The aquarium, or perhaps I should say Ocean Expo Park, of which the aquarium was just a small part, was massive, including tropical gardens and various separate houses for dolphins, turtles etc. We didn't have much time to look around though, which was a shame, but makes it certainly worth another visit. The best thing about the aquarium was the variety - even though I've been to Nagoya's aquarium, there was so much at Churaumi that I'd never seen before: the enormous lobster/crabs and sea cucumbers that were more like sea watermelons, upclose ultraviolet tanks of jellyfish, snakes that bury themselves in the sand and look like living grass, fish with the same luminesance that's in your watch, and of course, the enormous fish tank.


Would love to come back here sometime soon, and spend more time going around everything. There are coach tours that contain entry to this place alongside other things in the north of the island, but just this by itself is worth a whole day if not more.

Anyong also had a good sense of where the best "free sample" sweet/cake shops were, and took us to a few of those, noticably "Pineapple Land", where if you walk in through the exit avoiding the large piles of guilt you can get through the gift shop to the "all you can eat" pineapple samples. I've no real idea how they make any money in that place, although they were on the local news for having made the first shipment of pineapples to the mainland.


Heading back home we stopped at the American Village to see the more foreign side of the island. This place is apparently popular for its night-life, which isn't easy to find in an island that's half condensed whitewash city and half vegetation. On this occasion however, there was a Linkin Park concert.


Although I said Okinawa resembles the Channel Islands, it does bear one striking difference in that it was effectively traded to the Americans at the end of WWII for a reprieve of occupation, and the statistic is something like 70% of Okinawa's land is still taken up by American bases. The bases are infamous for incidents of rape - usually drunk GIs picking on young school girls. Those GIs are not answerable to the Okinawan authorities, leaving the actual citizens of the island without any feeling of actual justice. Mainland Japan isn't interested in interfering, preportedly because they see Okinawans as sub-Japanese, but mainly because Okinawa is supposed to be the prime example of Japan/American cooperation, and so they want to avoid publicising any "trouble" that would result from actually prosecuting such GIs. The bases pay well for the land they occupy however, and the local economy is heavily based on (providing leisure for) the bases, and so their upcoming loss (moving to Guam in the next decade or so) will be both a relief and an economic worry. During my time on the island I saw fairly little of them, apart from small reminders here and there: the enormous base right next to the airport, the propaganda-filled US television channel, frequent jets/helicopters overhead, shops accepting dollars...

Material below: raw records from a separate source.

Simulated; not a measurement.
{"formula": "TlCuMnS2", "space_group": "I-4m2", "property": "band gap", "method": {"name": "HSE06, without phonons or spin–orbit coupling, but for the values that name the coupling", "program": "dft", "known_error": "In our tests on 44 magnetic insulators of 3d metals, HSE06 missed the measured gap, mostly an edge of absorption, by 0.7 eV on average, and was usually too wide."}, "notes": ["Whether the gap is direct is judged in the zone of the magnetic cell, which is twice as large as the crystal's primitive cell and folds its bands.", "That is with the moments along c, and is only an estimate, since a magnet's band edges may be other states in the two methods.", "The remaining notes are on the crystal's structure and ground state.", "r²SCAN can choose the wrong magnetic order, or give one to a crystal that really has none."], "structure": {"cell": {"a": 3.934, "c": 13.306}, "sites": [["Tl", "2a", 0, 0, 0], ["Cu", "2c", 0, 0.5, 0.25], ["Mn", "2d", 0, 0.5, 0.75], ["S", "4e", 0, 0, 0.3519]], "relaxed_in": "r²SCAN", "starting_structure": "a calculated one, made by putting other elements into a structure from the Materials Project or the Crystallography Open Database and relaxing it with the learned potential PET-OMat"}, "values": {"band_gap_eV": 2.11, "gap_type": "indirect", "least_direct_gap_eV": 2.14, "band_gap_with_spin_orbit_eV": 1.93}, "ground_state": {"method": "r²SCAN", "program": "dft", "energy_above_hull_meV_per_atom": 0, "band_gap_eV": 1.37, "band_gap_with_spin_orbit_eV": 1.19, "magnetic_order": "antiferromagnetic"}, "notes_on_the_results": {"notes": ["The gap with spin–orbit coupling is HSE06's, less the 0.18 eV that the coupling takes from the gap in r²SCAN on this structure."]}, "run_times": {"this_property": ["HSE06 single point with band energies (10 atoms, 36 k-points, bands at 4 k-points, spin-polarised): 53 s on 16 vCPUs (AMD EPYC)."]}}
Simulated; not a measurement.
{"formula": "Sc6RuAs2", "space_group": "P-62m", "property": "magnetic ground state among collinear orders", "method": {"name": "r²SCAN", "program": "dft", "known_error": "On metals with no moment on V to Ni or in an f shell in our tests, it told rightly whether a magnet has a net moment or is an antiferromagnet in 4 of 7, gave moments to 7 of 18 that have no magnetic order, and made weak magnets' moments several times too large. Its competing phases and elements may have used any of our builds. Put on one zero, their energies agreed within 0.13 meV per atom in nine of ten, but about one magnetic run in fifty ended in another state."}, "notes": ["The moments are spins alone, and a site's is that within a sphere whose radius is about 0.4 of its atom's shortest bond.", "A label such as Sc1 counts that element's sites, in the structure's order.", "The polarisation is averaged over about 0.1 eV."], "caution": "Some of these results are doubtful; see the notes after them.", "structure": {"cell": {"a": 7.337, "c": 3.889}, "sites": [["Sc", "3f", 0.406, 0, 0], ["Sc", "3g", 0.7546, 0, 0.5], ["Ru", "1a", 0, 0, 0], ["As", "2d", "1/3", "2/3", 0.5]], "relaxed_in": "r²SCAN", "starting_structure": "a calculated one from the Open Quantum Materials Database"}, "values": {"magnetic_order": "ferromagnetic", "kind_of_order_is_decided_in_this_method": false, "net_moment_μB_per_formula_unit": 0.84, "magnetisation_T": 0.054, "site_moments_μB": {"Sc1": [0.23, -0.11], "Sc2": [0.09, 0.02]}, "spin_polarisation_at_fermi_level_percent": 44, "list_of_orders": [{"order": "parallel spins (0.3 μB on Sc)", "energy_meV_per_magnetic_atom": 0}, {"order": "parallel spins", "energy_meV_per_magnetic_atom": 5.2}, {"order": "spins opposed in 2/3 of the Sc1–Sc1 pairs at 3.86 Å", "energy_meV_per_magnetic_atom": 5.7}, {"order": "no moments", "energy_meV_per_magnetic_atom": 24}]}, "ground_state": {"method": "r²SCAN", "program": "dft", "energy_above_hull_meV_per_atom": 18}, "notes_on_the_results": {"notes": ["By their coarse meshes of k-points, the list's energies can be several meV off.", "The magnetic order is undecided, since the lowest states are too close to rank with confidence. One of them has a net moment of 2.8 μB per formula unit, and the values are for another. DFT often gives a metal weak moments that the real one lacks, so this one's may not be real.", "This is the lowest state found from 13 collinear starts. The list's distances and energies, per magnetic atom, are from rougher runs with fewer k-points, on the structure relaxed from parallel spins. With the two compared states relaxed and with the full k-points, the best other state lies 2.2 meV per magnetic atom higher. The atoms that count as magnetic here are 1/3 of the Sc.", "In its magnetic order, a distortion shifts atoms by up to 0.08 Å, which is averaged out in the structure that is given."]}}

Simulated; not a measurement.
{"formula": "Co6ZnAl5", "space_group": "Cmmm", "property": "a calculation that gave no result", "of": {"calculation": "magnetocrystalline anisotropy", "settings": {"functional": "r2SCAN", "self-consistent": false}}, "method": {"name": "magnetocrystalline anisotropy, for the crystal as relaxed in r²SCAN", "program": "dft"}, "notes": ["The remaining notes are on the crystal's structure and ground state.", "r²SCAN puts the magnetic metals Cr, Fe and Co too low in energy beside many of their compounds, so one that has been made can seem unstable, most of all where that element is among its competing phases."], "caution": "The crystal's structure or ground state is in some doubt; see the notes after the results.", "structure": {"cell": {"a": 3.997, "b": 11.994, "c": 5.645}, "sites": [["Co", "4k", 0, 0, 0.2529], ["Co", "8n", 0, 0.3322, 0.2507], ["Zn", "2b", 0.5, 0, 0], ["Al", "2c", 0.5, 0, 0.5], ["Al", "4i", 0, 0.1657, 0], ["Al", "4j", 0, 0.1669, 0.5]], "relaxed_in": "r²SCAN", "starting_structure": "a calculated one from the Alexandria database"}, "ground_state": {"method": "r²SCAN", "program": "dft", "energy_above_hull_meV_per_atom": 28, "magnetic_order": "antiferromagnetic", "kind_of_order_is_decided_in_this_method": false}, "notes_on_the_results": {"notes": ["The anisotropy is not settled, since the spins' response to spin–orbit coupling comes out unstable. An unstable response may be the method's fault, or the calculated collinear order may be no minimum.", "The remaining notes are on the crystal's structure and ground state.", "The magnetic order is undecided, since the lowest states are too close to rank with confidence. DFT often gives a metal weak moments that the real one lacks, so this one's may not be real."]}, "run_times": {"this_calculation": ["r²SCAN single point with force-theorem magnetic anisotropy, stopped by an error, 3 runs (12 atoms, 420 k-points, spin-polarised): 1.9 to 2.6 min each on 16 vCPUs (AMD EPYC), summing to 6.7 min."]}}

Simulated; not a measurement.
{"formula": "SnSbBS4", "space_group": "P2_1", "property": "band gap under pressure", "method": {"name": "r²SCAN+rVV10, from cells of slightly less and more volume with the shape and atoms relaxed, at 0 K", "program": "dft", "known_error": "In our tests of r²SCAN on nine mostly stiff crystals without moments, the gap's dE/d ln V was on average 1.0 eV from the measured one and its dE/dP 7 meV per GPa, though a soft crystal's error per GPa can be many times that."}, "notes": ["Its molecules, chains or layers are only weakly bound to one another, so the modulus, and any slope per GPa, is rough.", "The slopes leave out spin–orbit coupling, which can change them.", "The remaining notes are on the crystal's structure and ground state.", "The gap in r²SCAN+rVV10 is typically 20 to 30% too narrow, by our tests."], "structure": {"cell": {"a": 5.976, "b": 6.22, "c": 9.264, "beta": 108.03}, "sites": [["Sn", "2a", 0.2311, 0, 0.4376], ["Sb", "2a", 0.1975, 0.9277, 0.8389], ["B", "2a", 0.3386, 0.4254, 0.8007], ["S", "2a", 0.0586, 0.4209, 0.8367], ["S", "2a", 0.0884, 0.411, 0.4205], ["S", "2a", 0.4872, 0.1786, 0.7814], ["S", "2a", 0.4945, 0.6712, 0.7931]], "relaxed_in": "r²SCAN+rVV10", "starting_structure": "a guess, made by putting other elements into another crystal's structure, and relaxing or resizing it with learned potentials"}, "values": {"gap_slope_with_pressure_meV_per_GPa": -176, "gap_slope_with_log_volume_eV": 3.35, "least_direct_gap_slope_with_log_volume_eV": 3.02, "hydrostatic_bulk_modulus_GPa": 19.0}, "ground_state": {"method": "r²SCAN+rVV10", "program": "dft", "energy_above_hull_meV_per_atom": 0, "band_gap_eV": 1.8, "band_gap_with_spin_orbit_eV": 1.77, "magnetic_order": "none"}, "notes_on_the_results": {"notes": ["With 2% less and more volume (steps of 0.02 in ln V), and the shape and atoms relaxed, the pressure changes by +0.41 and −0.35 GPa, which is a bulk modulus of 19.0 GPa. Each 1% of volume changes a by 0.43%, b by 0.16% and c by 0.40%, and the angles too.", "The r²SCAN+rVV10 gap changes by −68 meV when squeezed and by +65 meV when stretched, so dE/d ln V is 3.35 eV and dE/dP is −175.7 meV per GPa.", "The least direct gap changes by −61 meV when squeezed and by +59 meV when stretched, so its dE/d ln V is 3.02 eV and its dE/dP is −158.4 meV per GPa."]}, "run_times": {"this_property": ["r²SCAN+rVV10 relaxation in a fixed cell, 9 runs (14 atoms, 120 k-points): from 14 s (1 step) to 73 s (7 steps) on 16 vCPUs (AMD EPYC), summing to 5.8 min.", "r²SCAN+rVV10 single point with band energies, 3 runs (14 atoms, 30 k-points): from 11 s to 12 s (both of those: bands at 54 k-points) on 16 vCPUs (AMD EPYC), summing to 34 s.", "Together these used 1.7 vCPU-hours."]}}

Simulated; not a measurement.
{"formula": "Co2SiO4", "space_group": "Pnma", "property": "a calculation that gave no result", "of": {"calculation": "a search for hops corrected by DFT", "settings": {"ion": "Co", "by": "interstitial", "directions": 1}}, "method": {"name": "a search for hops corrected by DFT, for the crystal as relaxed in r²SCAN+U (U = 2.3 eV on Co)", "program": "UPET 0.3.1, and the DFT code"}, "notes": ["The remaining notes are on the crystal's structure and ground state.", "In our tests on oxides, the gap in r²SCAN with a U missed measured ones by 0.5 eV on average, and was about as often too wide as too narrow.", "r²SCAN+U can choose the wrong magnetic order, or give one to a crystal that really has none."], "structure": {"cell": {"a": 10.265, "b": 6.027, "c": 4.799}, "sites": [["Co", "4a", 0, 0, 0], ["Co", "4c", 0.2207, 0.25, 0.4899], ["Si", "4c", 0.4039, 0.25, 0.9274], ["O", "4c", 0.0507, 0.25, 0.716], ["O", "4c", 0.408, 0.25, 0.2652], ["O", "8d", 0.165, 0.5343, 0.2806]], "relaxed_in": "r²SCAN+U (U = 2.3 eV on Co)", "starting_structure": "a measured one from the Crystallography Open Database"}, "ground_state": {"method": "r²SCAN+U", "program": "dft", "energy_above_hull_meV_per_atom": 0, "magnetic_order": "antiferromagnetic"}, "notes_on_the_results": {"notes": ["No barrier is given for interstitial Co, since DFT didn't settle the saddle in 10 steps from the learned potential's structure. The search ran in the learned potential PET-OMat, in a supercell of 56 atoms that repeats every 7.7 Å, with the crystal's lattice held. The interstitial is made by adding Co²⁺, against a uniform background charge. As the potential relaxes it in this supercell, without DFT, the interstitial can rest in several forms. Form A is a pair of Co atoms 2.38 Å apart that share one Co1 site. Form B, which is 0.25 eV higher, is at (0.18, 0.25, 0.03), with 5 O at 2.08 to 2.35 Å, 1 Si at 2.41 Å and 4 Co at 2.49 to 2.77 Å. In r²SCAN+U, form A is the lowest, and form B is 0.65 eV higher. Energies are counted from the interstitial's lowest form, and the potential's values, in the same supercell, are in brackets. Those values, all of the potential's other figures below and the lengths of the hops come from structures that the potential relaxed and DFT didn't. The interstitial's hop calculated in r²SCAN+U is one from form A to form B, in which 2 atoms move together, by 1.40 and 1.18 Å, with its saddle at 1.17 eV (0.27). DFT's steps broke off before they had settled the saddle at 1.17 eV, so that energy is only the last step's, and is no result. The potential's own energies, on structures that it relaxed and DFT didn't, give 0.27 eV in this supercell. Taken as they stand, DFT's give a path along b at 1.17 eV. That figure comes from a run that broke down, so it is no result. For such a defect a potential can be much farther from DFT than for a simple ion in a salt. In the supercell the potential has 0.27 eV for the saddle that limits its own easiest path, and on the same structures, with no atom moved, a second potential, MACE-MPA-0, has 0.29 eV."]}, "run_times": {"this_calculation": ["The learned potential PET-OMat, relaxations and nudged elastic bands for an interstitial's hops, then single points of the smaller cell in MACE-MPA-0 (57 atoms, at least 17 paths, minima and saddles relaxed again with 225 atoms): 69 min on 16 vCPUs (AMD EPYC).", "The learned potential PET-OMat, finite-difference Hessian to precondition DFT's steps, 3 runs (57 atoms): 41 s each on 4 vCPUs (AMD EPYC), summing to 2.0 min.", "r²SCAN+U single point, 24 runs (57 atoms, 1 k-point, spin-polarised, charged cell): 59 s to 3.1 min each on 4 vCPUs (AMD EPYC), summing to 48 min.", "Together these used 22 vCPU-hours."]}}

However, this shouldn't be enough to dissuade you from visiting the island. Okinawa has its own quirkiness to it, with its unique position being part of Japan, not part of Japan, part of America etc. and it plays the role very well. It is the poorest region of Japan, but that only shows around the edges, and so long as you come prepared for a strong sun, strange transportation (bring an international license!) and come with an explorative mood, Okinawa is actually a pretty decent place.